What you are asked to do » Beginning with the line that holds "How was it computed?" in the data below, give again every line through the one that holds "MACE-MPA-0 | n/a | under 1 s on 1 CPU", exactly as written.

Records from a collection

Computed properties of WRu5Si4 (P4/mmm)

The starting structure is a calculated one from the Alexandria database (agm006033584).

How was it computed?
We optimised the atoms and lattice with plane-wave r2SCAN in our DFT code, keeping the symmetry. For comparison we relaxed it with PBEsol (our DFT code), the machine-learned potential MACE-MPA-0 and the hybrid HSE06 (our DFT code).

Computing times, on virtual CPUs of a shared AMD EPYC server
Method | k-points | One run
r2SCAN (our DFT code) | 11×11×2 | 54 s on 1 CPU
r2SCAN (VASP) | 11×11×2 | not given
PBEsol (our DFT code) | 11×11×2 | 34 s on 1 CPU
r2SCAN+SOC (our DFT code) | 11×11×2 | 92 s on 4 CPUs
HSE06 (our DFT code) | 10×10×2 | 89 s on 4 CPUs
MACE-MPA-0 | n/a | under 1 s on 1 CPU
PBEsol+DMFT (w2dynamics) | 12×12×2 | not given
One run is the wall time to compute the 10-atom cell from scratch, at fixed geometry with those k-points, plus any analysis of its bands, orbitals and charges, which differs between methods. DMFT's k-points and times are for primitive cells, which can have fewer atoms, and one run covers its bands and all the iterations of its loop.

HSE06 tends to make a metal's bands too wide and its moments too large, so a GGA is often nearer to measurement. The density of states is a broadened average over interpolated bands, and can be 20% or more from the value at the Fermi level itself.

Where are the atoms?
Tetragonal, P4/mmm (No. 123), with a = 2.882 Å, c = 15.397 Å
Si 2g (0, 0, 0.2104), 2g (0, 0, 0.4039)
Ru 1d (1/2, 1/2, 1/2), 2h (1/2, 1/2, 0.1226), 2h (1/2, 1/2, 0.3113)
W 1a (0, 0, 0)

What does the calculation predict?
Method | Formation energy (eV/atom) | Bulk modulus (GPa) | Density of states within 0.4 eV of E_F (states/eV per atom) | Shear modulus (GPa)
r2SCAN | −0.546 | n/a | 0.24 | n/a
PBEsol | −0.595 | 290 | 0.28 | 124
MACE-MPA-0 | −0.532 | 314 | n/a | 132
HSE06 | −0.699 | 306 | 0.21 | n/a

With 15×15×3 k-points in place of 11×11×2, r2SCAN gives a density of states within 0.4 eV of E_F of 0.28 states/eV per atom.

What is known of its stability?
At 0 K, PBEsol finds no imaginary vibration at the zone centre.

Solution to this exercise »
How was it computed?
We optimised the atoms and lattice with plane-wave r2SCAN in our DFT code, keeping the symmetry. For comparison we relaxed it with PBEsol (our DFT code), the machine-learned potential MACE-MPA-0 and the hybrid HSE06 (our DFT code).

Computing times, on virtual CPUs of a shared AMD EPYC server
Method | k-points | One run
r2SCAN (our DFT code) | 11×11×2 | 54 s on 1 CPU
r2SCAN (VASP) | 11×11×2 | not given
PBEsol (our DFT code) | 11×11×2 | 34 s on 1 CPU
r2SCAN+SOC (our DFT code) | 11×11×2 | 92 s on 4 CPUs
HSE06 (our DFT code) | 10×10×2 | 89 s on 4 CPUs
MACE-MPA-0 | n/a | under 1 s on 1 CPU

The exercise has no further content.